Small systems may start with only a few credentials stored in limited locations. However, as infrastructure, integrations, and services expand, the number of secrets increases rapidly.

Every new environment, service, or automation workflow introduces additional credentials. Over time, teams lose visibility into where secrets exist and who has access to them.

What begins as manageable complexity slowly turns into a security risk.


Developers Often Prioritise Convenience:

During development, engineers frequently store secrets in configuration files, local scripts, or environment variables for convenience. These shortcuts help teams move quickly during implementation.

However, temporary practices often become permanent. Secrets that were intended for short-term use end up remaining in systems long after deployment.

Convenience-driven decisions are one of the biggest contributors to secrets sprawl.


Source Repositories Become High-Risk Areas:

One of the most common causes of secrets exposure is storing credentials directly in code repositories. API keys, tokens, and passwords may accidentally be committed during development.

Even private repositories are not immune to risk. Compromised accounts, insider threats, or repository leaks can expose sensitive credentials quickly.

Once secrets enter version history, removing them completely becomes difficult.


Shared Credentials Increase Exposure:

Teams sometimes use shared credentials across environments or services to simplify access management. While easier operationally, this significantly increases blast radius during compromise.

If a shared secret is leaked, multiple systems may become vulnerable simultaneously. Tracking ownership and usage also becomes harder.

Granular and isolated credentials reduce this risk considerably.


CI/CD Pipelines Often Become Secret Distribution Systems:

Modern deployment pipelines require access to cloud services, infrastructure, and external systems. As a result, CI/CD platforms often handle large numbers of sensitive credentials.

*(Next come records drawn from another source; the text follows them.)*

formula	case	method	energy relative to the main interface site (in place of Si, in the interior of Si) [eV]	energy relative to the main interface site (in place of Ge, in the first atomic layer of Ge) [eV]	energy relative to the main interface site (in place of Ge, in the second atomic layer of Ge) [eV]	energy relative to the main interface site (in place of Ge, in the interior of Ge) [eV]
thallium occupying Ge or Si lattice sites at the interface of germanium on (110)-oriented silicon	1.59×10¹⁴ atoms/cm²	HSE06 hybrid DFT	0.36	0.05	0.00	-0.04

Simulation summary

We ran QSGW on CaNiF6 (R-3) and found that its QSGW direct band gap is 7.65 eV. We ran QSGW on CdGeP2 chalcopyrite and found that its QSGW direct band gap is 1.84 eV. In experiments on CdGeP2 (I-42d), the band gap is 1.72 eV (chalcopyrite, 298 K, direct). We ran QSGW on InVO4-III and found that its QSGW direct band gap is 6.39 eV. When MgZn3Te4 (I-42m) is calculated with QSGW, the QSGW direct band gap is 3.18 eV. In the lab, MgZn3Te4 (alloy, F-43m) shows a band gap of 2.4 eV (UV-vis-NIR transmittance). We ran QSGW on Mg2ZnP2 (P3m1) and found that its QSGW direct band gap is 2.57 eV. We ran QSGW on BaCa2(AsO4)2 (R-3) and found that its QSGW direct band gap is 8.62 eV. We ran QSGW on sulvanite-type Cu3VTe4 (P-43m) and found that its QSGW direct band gap is 1.25 eV.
Calculations on the reaction O-H* + TiCl4 → O-TiCl3* + HCl on a-TiO₂ slab with 4.1 surface OH per nm² (1.46 nm² surface unit cell) with rev-vdW-DF2//r2SCAN+rVV10 (remark: not checked against measurements; one patch of a glass that a learned potential made) yield a reaction energy before product desorption, relative to the separated reactants of -1.02 eV, a ΔE_r for non-interacting reactants going to non-interacting products of -0.64 eV and an energy cost of desorbing the volatile by-product of 0.38 eV.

Without proper controls, secrets spread across build systems, deployment scripts, and pipeline configurations. Pipeline logs may even expose credentials unintentionally.

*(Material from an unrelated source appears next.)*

r2SCAN shifted to the HSE06 gap gives MgZn3S4 (P-43m) a long-wavelength limit of the optical refractive index n∞ of 2.20, an electronic contribution to the dielectric constant of 4.85, an index of refraction at 589 nm of 2.28, an Abbe value of 21, an E_onset (direct absorption, α = 1/μm) of 3.60 eV and a theoretical optical absorption onset relative to Eg of 0.02 eV.
r2SCAN+rVV10 shifted to the HSE06 gap predicts that Na2PbTeSe (Cmcm) has a long-wavelength limit of the optical refractive index n∞ of 2.78, an electronic contribution to the dielectric constant of 7.74, an index of refraction at 589 nm of 3.59, a birefringence in the long-wavelength limit of 0.544, a birefringence at 589 nm of 1.308 and an E_onset (direct absorption, α = 1/μm) of 1.52 eV.
r2SCAN+rVV10 shifted to the HSE06 gap gives PbPa2Se6 (P-31m) a long-wavelength limit of the optical refractive index n∞ of 2.94, an electronic contribution to the dielectric constant of 8.64, an index of refraction at 589 nm of 3.73, a birefringence in the long-wavelength limit of 0.155, a birefringence at 589 nm of 0.144 and an E_onset (direct absorption, α = 1/μm) of 1.56 eV.
r2SCAN shifted to the HSE06 gap + SOC predicts that La2Zr2O5Te2 (I4/mmm) has a long-wavelength limit of the optical refractive index n∞ of 2.48, an electronic contribution to the dielectric constant of 6.17, an index of refraction at 589 nm of 2.75, a birefringence in the long-wavelength limit of 0.034, a birefringence at 589 nm of 0.150 and an E_onset (direct absorption, α = 1/μm) of 2.05 eV.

Automation improves delivery speed, but it also increases the importance of secure secret management.


Environment Sprawl Creates Visibility Problems:

Organisations commonly operate across development, staging, testing, and production environments. Each environment introduces separate credentials and access patterns.

Over time, teams lose track of which secrets are active, expired, or still being used. Old credentials may remain accessible long after they should have been removed.

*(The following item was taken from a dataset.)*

First-principles data

Q: What does DFT (PBE) give for Rb3CsCl2Br2 [#139]?
A: The mass density is 3.046 g/cc, the average nearest-neighbor distance is 3.447 angstrom, the lattice parameter a is 6.952 angstrom, the lattice constant c is 13.98 angstrom, the mean separation ⟨d⟩ between cesium and its 6 closest neighbors is 3.515 angstrom and the mean separation ⟨d⟩ between rubidium and its 6 closest neighbors is 3.473 angstrom.

Task: estimate the DFT (PBEsol) result for Mg2Zn2Te3Se [R3m].
Answer: mass density 4.591 g/cc, average nearest-neighbor distance 2.618 angstrom, lattice parameter a 4.326 angstrom, lattice constant c 42.91 angstrom, mean separation ⟨d⟩ between selenium and its 4 closest neighbors 2.580 angstrom and mean separation ⟨d⟩ between tellurium and its 4 closest neighbors 2.693 angstrom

This lack of visibility creates long-term security debt.


Hardcoded Secrets Create Long-Term Risk:

Hardcoded secrets are difficult to rotate and often remain hidden inside applications for extended periods. Teams may not realise these credentials exist until an incident occurs.

Rotating hardcoded credentials typically requires code changes and redeployments, which delays response during security events.

This makes hardcoded secrets one of the most dangerous forms of secrets sprawl.


Secret Rotation Is Often Neglected:

Many organisations generate credentials but rarely rotate them afterward. Long-lived secrets increase exposure because compromised credentials remain valid for extended periods.

Frequent rotation reduces the usefulness of leaked credentials and limits attacker persistence. However, rotation processes are often avoided because they introduce operational complexity.

Automated rotation significantly improves security posture.


Centralised Secret Management Improves Control:

Dedicated secret management systems provide centralised visibility and access control. Tools such as AWS Secrets Manager, HashiCorp Vault, and cloud-native key management services reduce uncontrolled distribution.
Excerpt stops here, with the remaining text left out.